What sounds like a clearing of the throat
I'm reading (I don't know why) an article in The New Yorker about golf course renovation in the Outer Hebrides, and I come to this (April 20, 2009, p.38):
On South Uist, linksland is called machair, a Gaelic word. It's pronounced "mocker," more or less, but with the two central consonants represented by what sounds like a clearing of the throat.

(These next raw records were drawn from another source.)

Relaxed point defects in ZnSnIn2O6 (Ibca)

Each is one defect in a periodic cell, named by the atoms that it adds and removes. Nearby atoms may have rearranged, and its site needn't be the most stable one. Unless it was free, the lattice is the bulk crystal's, which may come from another functional.

One O vacancy (In16O47Sn8Zn8, charge +2), loosely relaxed in r2SCAN+rVV10:
79
Lattice="-9.8698 0 0 0 -9.9365 0 0 0 10.0018" pbc="T T T"
In -4.934 -7.564 0.26
In -0.009 -2.471 0.352
O -3.673 -6.102 1.147
O -6.496 -8.649 1.2
O -1.041 -8.406 1.22
O -8.675 -6.449 1.184
O -8.29 -3.775 1.174
O -3.829 -3.4 1.229
O -5.964 -1.427 1.2
O -1.547 -1.171 1.173
O -3.792 -8.876 1.555
O -1.118 -3.959 1.569
O -8.733 -1.033 1.572
Sn -5.278 -9.923 2.52
Zn -7.568 -7.623 2.538
Zn -2.502 -7.487 2.517
Sn -9.482 -4.986 2.505
Zn -7.434 -2.448 2.492
Zn -2.414 -2.432 2.512
Sn -0.382 -0.009 2.501
Sn -4.38 -4.845 2.583
O -6.066 -4.078 3.294
O -1.137 -6.04 3.402
O -3.797 -1.042 3.426
O -8.76 -8.939 3.458
O -1.574 -8.77 3.817
O -5.986 -8.444 3.797
O -3.878 -6.437 3.793
O -8.3 -6.208 3.811
O -8.787 -3.509 3.793
O -1.021 -1.507 3.794
O -6.492 -1.219 3.811
O -3.309 -3.721 3.894
In -4.942 -2.464 4.648
In -0.032 -7.485 4.665
In -7.389 -9.645 5.025
In -2.443 -5.308 5.041
In -7.41 -4.704 5.017
In -2.451 -0.34 5.015
In -4.935 -7.455 5.374
In -9.852 -2.505 5.36
O -5.973 -3.518 6.14
O -3.371 -8.755 6.158
O -8.834 -8.474 6.204
O -1.055 -6.48 6.225
O -1.562 -3.788 6.187
O -3.89 -1.505 6.205
O -8.297 -1.207 6.182
O -6.496 -6.172 6.262
O -6.065 -8.884 6.585
O -3.81 -6.021 6.595
O -8.741 -3.947 6.581
O -1.122 -1.07 6.581
Zn -7.437 -7.489 7.474
Zn -2.445 -7.475 7.493
Sn -0.403 -4.965 7.494
Sn -5.286 -4.948 7.509
Zn -7.397 -2.459 7.478
Zn -2.454 -2.477 7.503
Sn -9.501 -0.019 7.503
Sn -4.557 -0.017 7.473
O -1.114 -8.888 8.422
O -8.785 -6.057 8.365
O -3.812 -3.902 8.441
O -6.055 -1.026 8.425
O -3.868 -8.455 8.747
O -8.291 -8.745 8.826
O -6.493 -3.722 8.778
O -1.037 -3.487 8.802
O -8.822 -1.488 8.803
O -3.356 -1.179 8.812
O -1.582 -6.165 8.87
O -5.996 -6.345 8.973
In -9.858 -7.467 9.647
In -4.917 -2.441 9.647
In -7.565 -5.172 9.815
In -2.435 -9.621 9.976
In -2.486 -4.639 9.992
In -7.398 -0.308 9.996

One O vacancy (In16O47Sn8Zn8, charge +1, atomic moments summing to 0.7 μB), loosely relaxed in r2SCAN+rVV10:
79
Lattice="-9.8698 0 0 0 -9.9365 0 0 0 10.0018" pbc="T T T"
In -7.393 -0.298 0
In -4.907 -7.507 0.31
In -0.002 -2.478 0.354
O -3.492 -6.146 1.139
O -6.488 -8.653 1.196
O -1.026 -8.429 1.214
O -8.701 -6.463 1.201
O -8.291 -3.779 1.18
O -3.847 -3.434 1.207
O -5.966 -1.431 1.2
O -1.555 -1.186 1.176
O -3.786 -8.891 1.567
O -1.11 -3.95 1.566
O -8.73 -1.037 1.576
Sn -5.28 -9.925 2.519
Zn -7.535 -7.596 2.544
Zn -2.48 -7.473 2.509
Sn -9.481 -4.98 2.507
Sn -4.539 -4.932 2.501
Zn -7.429 -2.452 2.501
Zn -2.451 -2.478 2.502
Sn -0.383 -0.019 2.503
O -1.123 -6.038 3.406
O -6.105 -3.977 3.37
O -3.799 -1.054 3.424
O -8.756 -8.932 3.452
O -1.569 -8.771 3.818
O -5.988 -8.446 3.799
O -3.879 -6.469 3.782
O -8.294 -6.196 3.819
O -3.384 -3.789 3.821
O -8.817 -3.498 3.799
O -1.044 -1.513 3.79
O -6.494 -1.199 3.817
In -4.942 -2.482 4.638
In -0.024 -7.478 4.659
In -7.388 -9.637 5.028
In -2.464 -5.302 5.002
In -7.413 -4.681 5.019
In -2.464 -0.338 5.008
In -4.933 -7.45 5.365
In -9.868 -2.497 5.36
O -3.369 -8.753 6.17
O -8.829 -8.46 6.211
O -1.054 -6.469 6.211
O -6.496 -6.163 6.242
O -1.572 -3.789 6.171
O -5.976 -3.498 6.17
O -3.897 -1.501 6.201
O -8.305 -1.201 6.186
O -6.063 -8.878 6.588
O -3.808 -6.015 6.584
O -8.746 -3.933 6.581
O -1.127 -1.059 6.58
Zn -7.429 -7.467 7.487
Zn -2.458 -7.459 7.497
Sn -0.391 -4.966 7.49
Sn -5.286 -4.947 7.505
Zn -7.399 -2.467 7.49
Zn -2.461 -2.482 7.498
Sn -9.504 -0.01 7.506
Sn -4.558 -0.009 7.483
O -1.119 -8.882 8.423
O -8.759 -6.025 8.401
O -3.802 -3.901 8.426
O -6.057 -1.031 8.426
O -8.294 -8.74 8.826
O -3.879 -8.452 8.77
O -1.564 -6.158 8.843
O -6.494 -3.735 8.79
O -1.031 -3.478 8.79
O -8.822 -1.478 8.807
O -3.359 -1.179 8.811
O -5.971 -6.375 8.924
In -9.858 -7.456 9.648
In -4.92 -2.456 9.649
In -7.478 -5.214 9.897
In -2.441 -9.622 9.983
In -2.47 -4.636 9.988

One Zn vacancy (In16O48Sn8Zn7, charge -2), loosely relaxed in r2SCAN+rVV10:
79
Lattice="-9.8698 0 0 0 -9.9365 0 0 0 10.0018" pbc="T T T"
In -2.47 -9.605 0.019
In -7.432 -5.315 0.024
In -2.433 -4.656 0.017
In -7.396 -0.324 0.013
In -4.975 -7.439 0.411
In -9.854 -2.49 0.369
O -6.397 -8.831 1.104
O -9.001 -6.301 1.086
O -1.019 -8.472 1.204
O -3.323 -6.162 1.183
O -8.287 -3.745 1.189
O -3.846 -3.466 1.201
O -5.973 -1.549 1.212
O -1.563 -1.193 1.17
O -5.975 -5.858 1.438
O -3.762 -8.882 1.599
O -1.117 -3.897 1.601
O -8.748 -1.043 1.562
Sn -5.316 -9.924 2.481
Zn -2.465 -7.452 2.501
Sn -9.484 -4.981 2.522
Sn -4.558 -4.954 2.492
Zn -7.4 -2.484 2.501
Zn -2.466 -2.484 2.501
Sn -0.373 -0.016 2.51
O -1.169 -6.023 3.404
O -6.052 -3.925 3.441
O -3.814 -1.071 3.402
O -8.825 -9.048 3.565
O -1.608 -8.744 3.819
O -3.912 -6.434 3.799
O -3.368 -3.775 3.832
O -8.828 -3.419 3.79
O -1.085 -1.503 3.801
O -6.513 -1.223 3.813
O -5.801 -8.605 3.916
O -8.403 -6.074 3.899
In -9.826 -7.466 4.592
In -4.946 -2.478 4.634
In -7.369 -9.59 4.98
In -2.46 -5.299 4.984
In -7.404 -4.645 4.989
In -2.497 -0.314 4.986
In -4.928 -7.449 5.367
In -9.859 -2.455 5.354
O -3.362 -8.754 6.215
O -8.814 -8.426 6.234
O -1.037 -6.467 6.178
O -6.485 -6.15 6.169
O -1.562 -3.778 6.174
O -5.969 -3.48 6.213
O -3.902 -1.481 6.212
O -8.287 -1.168 6.19
O -6.067 -8.874 6.644
O -3.797 -6.013 6.583
O -8.743 -3.893 6.58
O -1.127 -1.038 6.576
Sn -9.486 -9.922 7.498
Sn -4.568 -9.927 7.53
Zn -7.401 -7.452 7.502
Zn -2.466 -7.453 7.502
Sn -5.314 -4.982 7.507
Sn -0.363 -4.979 7.475
Zn -7.4 -2.485 7.502
Zn -2.465 -2.484 7.502
O -1.134 -8.892 8.422
O -8.733 -6.031 8.361
O -3.803 -3.931 8.429
O -6.058 -1.076 8.424
O -8.316 -8.755 8.835
O -3.894 -8.438 8.826
O -5.986 -6.479 8.771
O -1.569 -6.151 8.789
O -6.514 -3.801 8.815
O -1.029 -3.487 8.793
O -8.831 -1.489 8.792
O -3.368 -1.191 8.83
In -0.003 -7.456 9.638
In -4.941 -2.513 9.651

One Zn vacancy (In16O48Sn8Zn7, charge -1, atomic moments summing to 0.9 μB), relaxed in r2SCAN+rVV10:
79
Lattice="-9.8698 0 0 0 -9.9365 0 0 0 10.0018" pbc="T T T"
In -2.461 -9.603 0.01
In -7.424 -5.307 0.014
In -2.432 -4.655 0.015
In -7.397 -0.317 0.007
In -4.967 -7.437 0.402
In -9.864 -2.479 0.363
O -6.383 -8.84 1.103
O -9.001 -6.271 1.082
O -1.005 -8.466 1.202
O -3.316 -6.164 1.193
O -8.275 -3.736 1.209
O -3.843 -3.464 1.202
O -5.993 -1.566 1.221
O -1.563 -1.186 1.174
O -5.969 -5.853 1.426
O -3.752 -8.877 1.598
O -1.111 -3.888 1.602
O -8.741 -1.048 1.567
Sn -5.3 -9.931 2.468
Zn -2.466 -7.452 2.501
Sn -9.502 -4.973 2.534
Sn -4.556 -4.952 2.492
Zn -7.401 -2.484 2.5
Zn -2.466 -2.484 2.501
Sn -0.375 -0.016 2.511
O -1.179 -6.028 3.405
O -6.061 -3.92 3.435
O -3.82 -1.08 3.401
O -8.832 -9.052 3.578
O -1.615 -8.741 3.809
O -3.926 -6.439 3.8
O -3.368 -3.783 3.829
O -8.806 -3.403 3.781
O -1.088 -1.504 3.801
O -6.526 -1.234 3.793
O -5.799 -8.634 3.92
O -8.418 -6.065 3.899
In -9.834 -7.468 4.601
In -4.936 -2.489 4.64
In -7.375 -9.598 4.988
In -2.469 -5.302 4.994
In -7.403 -4.652 4.996
In -2.499 -0.313 4.988
In -4.926 -7.457 5.375
In -9.865 -2.453 5.357
O -3.36 -8.756 6.217
O -8.807 -8.423 6.237
O -1.039 -6.469 6.179
O -6.49 -6.158 6.174
O -1.565 -3.777 6.174
O -5.972 -3.486 6.21
O -3.905 -1.482 6.211
O -8.284 -1.17 6.193
O -6.069 -8.882 6.64
O -3.8 -6.017 6.585
O -8.745 -3.891 6.57
O -1.127 -1.036 6.574
Sn -9.492 -9.921 7.497
Sn -4.565 -9.928 7.533
Zn -7.4 -7.452 7.502
Zn -2.466 -7.452 7.502
Sn -5.309 -4.985 7.508
Sn -0.364 -4.977 7.472
Zn -7.4 -2.484 7.502
Zn -2.466 -2.484 7.502
O -1.131 -8.888 8.42
O -8.731 -6.024 8.365
O -3.804 -3.933 8.43
O -6.055 -1.077 8.435
O -8.311 -8.747 8.83
O -3.891 -8.436 8.826
O -5.993 -6.483 8.767
O -1.57 -6.149 8.788
O -6.517 -3.799 8.811
O -1.025 -3.487 8.793
O -8.828 -1.482 8.795
O -3.365 -1.192 8.831
In -0.004 -7.447 9.629
In -4.935 -2.517 9.647

One Sn vacancy (In16O48Sn7Zn8, charge -4), loosely relaxed in r2SCAN+rVV10:
79
Lattice="-9.8698 0 0 0 -9.9365 0 0 0 10.0018" pbc="T T T"
In -7.363 -5.321 0.033
In -2.454 -4.634 0.004
In -2.507 -9.595 0.054
In -7.341 -0.287 0.098
In -9.838 -2.478 0.386
In -4.963 -7.556 0.456
O -6.807 -8.411 0.869
O -6.15 -1.655 1.109
O -0.949 -8.468 1.189
O -8.884 -6.4 1.18
O -3.347 -6.114 1.17
O -8.306 -3.796 1.196
O -3.862 -3.469 1.202
O -1.549 -1.196 1.17
O -3.702 -8.801 1.532
O -6.023 -5.963 1.582
O -1.131 -3.905 1.584
O -8.764 -1.047 1.6
Zn -7.33 -7.521 2.527
Zn -2.538 -7.525 2.502
Sn -9.508 -4.969 2.502
Sn -4.519 -4.968 2.503
Zn -7.329 -2.416 2.477
Zn -2.539 -2.412 2.501
Sn -0.366 -0.001 2.501
O -8.765 -8.891 3.405
O -1.13 -6.032 3.419
O -6.024 -3.975 3.422
O -3.701 -1.136 3.47
O -1.549 -8.742 3.832
O -3.861 -6.469 3.801
O -8.307 -6.141 3.809
O -3.346 -3.824 3.835
O -8.884 -3.537 3.824
O -0.949 -1.47 3.814
O -6.152 -8.282 3.896
O -6.805 -1.527 4.135
In -4.961 -2.381 4.546
In -9.839 -7.459 4.618
In -7.342 -9.652 4.906
In -2.507 -0.343 4.949
In -2.453 -5.305 5
In -7.363 -4.615 4.971
In -4.966 -7.469 5.324
In -9.819 -2.455 5.369
O -3.36 -8.748 6.159
O -8.833 -8.463 6.168
O -1.013 -6.451 6.203
O -6.519 -6.138 6.212
O -1.539 -3.786 6.191
O -5.916 -3.495 6.192
O -3.907 -1.505 6.253
O -8.334 -1.154 6.26
O -6.057 -8.899 6.606
O -3.802 -6.027 6.574
O -8.714 -3.913 6.587
O -1.156 -1.051 6.58
Zn -7.357 -7.502 7.505
Zn -2.484 -7.46 7.507
Sn -5.305 -4.969 7.502
Sn -0.338 -4.969 7.503
Zn -2.484 -2.477 7.497
Zn -7.356 -2.436 7.499
Sn -9.511 -0.001 7.504
Sn -4.553 0 7.503
O -1.156 -8.886 8.425
O -8.713 -6.024 8.418
O -3.803 -3.909 8.432
O -6.056 -1.038 8.4
O -8.334 -8.783 8.747
O -3.908 -8.432 8.752
O -5.917 -6.442 8.813
O -1.54 -6.152 8.813
O -6.519 -3.8 8.793
O -1.014 -3.486 8.803
O -8.831 -1.475 8.839
O -3.36 -1.19 8.847
In -9.819 -7.482 9.636
In -4.967 -2.468 9.681

One Sn vacancy (In16O48Sn7Zn8, charge -3, atomic moments summing to 0.9 μB), loosely relaxed in r2SCAN+rVV10:
79
Lattice="-9.8698 0 0 0 -9.9365 0 0 0 10.0018" pbc="T T T"
In -2.485 -9.619 0.03
In -7.372 -5.32 0.027
In -7.342 -0.298 0.095
In -9.838 -2.482 0.375
In -4.99 -7.553 0.452
O -6.783 -8.447 0.909
O -6.14 -1.664 1.113
O -0.988 -8.463 1.193
O -8.886 -6.406 1.182
O -3.354 -6.163 1.173
O -8.305 -3.791 1.199
O -3.858 -3.498 1.198
O -1.556 -1.197 1.17
O -3.682 -8.817 1.597
O -6.03 -5.967 1.579
O -1.136 -3.911 1.582
O -8.774 -1.046 1.593
Zn -7.338 -7.519 2.537
Zn -2.495 -7.485 2.519
Sn -9.503 -4.968 2.503
Sn -4.538 -4.969 2.502
Zn -2.493 -2.457 2.488
Zn -7.342 -2.423 2.469
Sn -0.367 -0.001 2.502
O -8.775 -8.888 3.411
O -1.136 -6.023 3.422
O -6.03 -3.968 3.423
O -3.676 -1.125 3.404
O -1.556 -8.741 3.835
O -3.857 -6.441 3.806
O -8.307 -6.142 3.807
O -3.354 -3.78 3.832
O -8.879 -3.523 3.816
O -0.984 -1.474 3.813
O -6.137 -8.277 3.892
O -6.778 -1.486 4.087
In -4.986 -2.381 4.547
In -9.839 -7.452 4.629
In -7.341 -9.639 4.908
In -2.456 -5.284 5.011
In -7.371 -4.617 4.976
In -2.487 -0.321 4.972
In -4.971 -7.454 5.331
In -9.82 -2.453 5.368
O -3.366 -8.743 6.177
O -8.828 -8.459 6.174
O -1.019 -6.447 6.203
O -6.522 -6.133 6.213
O -1.541 -3.776 6.19
O -5.92 -3.49 6.192
O -3.901 -1.49 6.206
O -8.323 -1.154 6.243
O -6.053 -8.894 6.606
O -3.803 -6.025 6.576
O -8.719 -3.912 6.585
O -1.147 -1.048 6.582
Zn -7.365 -7.494 7.507
Zn -2.482 -7.457 7.512
Sn -5.309 -4.969 7.502
Sn -0.34 -4.969 7.502
Zn -2.482 -2.481 7.494
Zn -7.364 -2.443 7.498
Sn -9.496 -0.001 7.503
Sn -4.56 -0.001 7.503
O -1.148 -8.89 8.423
O -8.718 -6.026 8.418
O -3.803 -3.913 8.43
O -6.052 -1.044 8.402
O -8.326 -8.783 8.762
O -3.9 -8.448 8.801
O -5.922 -6.448 8.812
O -1.542 -6.161 8.815
O -6.523 -3.805 8.79
O -1.02 -3.491 8.804
O -8.826 -1.48 8.83
O -3.366 -1.196 8.83
In -9.822 -7.484 9.637
In -4.971 -2.485 9.675
In -2.456 -4.655 9.997

One In vacancy (In15O48Sn8Zn8, charge -3), relaxed in r2SCAN+rVV10:
79
Lattice="-9.8698 0 0 0 -9.9365 0 0 0 10.0018" pbc="T T T"
In -2.468 -9.62 0
In -2.467 -4.632 0
In -7.402 -0.331 0
In -5.011 -7.39 0.354
In -9.808 -2.546 0.368
O -6.516 -8.776 1.185
O -1.066 -8.473 1.178
O -3.347 -6.148 1.171
O -8.315 -3.751 1.223
O -3.904 -3.477 1.216
O -5.956 -1.481 1.204
O -1.552 -1.208 1.171
O -8.958 -6.605 1.348
O -3.821 -8.874 1.572
O -1.151 -3.929 1.581
O -8.738 -1.013 1.57
O -5.996 -6.136 1.737
Zn -7.413 -7.377 2.425
Sn -9.423 -4.978 2.423
Sn -5.311 -9.915 2.493
Sn -0.367 -9.921 2.481
Zn -2.438 -7.418 2.473
Sn -4.581 -4.989 2.5
Zn -7.389 -2.529 2.463
Zn -2.455 -2.502 2.488
O -8.749 -8.9 3.438
O -1.107 -5.976 3.427
O -6.053 -3.897 3.427
O -3.806 -1.033 3.426
O -1.568 -8.734 3.809
O -5.959 -8.462 3.818
O -3.852 -6.466 3.814
O -3.37 -3.774 3.82
O -8.843 -3.475 3.825
O -1.043 -1.465 3.8
O -6.508 -1.186 3.806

That's one consonant in the middle there, of course — evidently a voiceless velar fricative. And I dream, Language Loggers, of a day when anyone who completed high school will be able to write "It's pronounced [ˈmaxər]," and all New Yorker readers will understand. A day when analytical knowledge about human languages is not still mired in the state it was in long before the American Civil War. Is learning the largely quite intuitive symbols of the International Phonetic Association's universal alphabet, and thus gaining an ability to represent pronunciations accurately for all the languages of the earth, so far beyond the intellectual reach of a teenager who already knows the Roman alphabet? Do we have to live forever with "what sounds like a clearing of the throat" and similar impressionistic descriptions? (It's a hopelessly wrong impression, incidentally: clearing the throat is a bronchial and laryngeal matter, not a light frication produced between the back of the tongue and the soft palate.)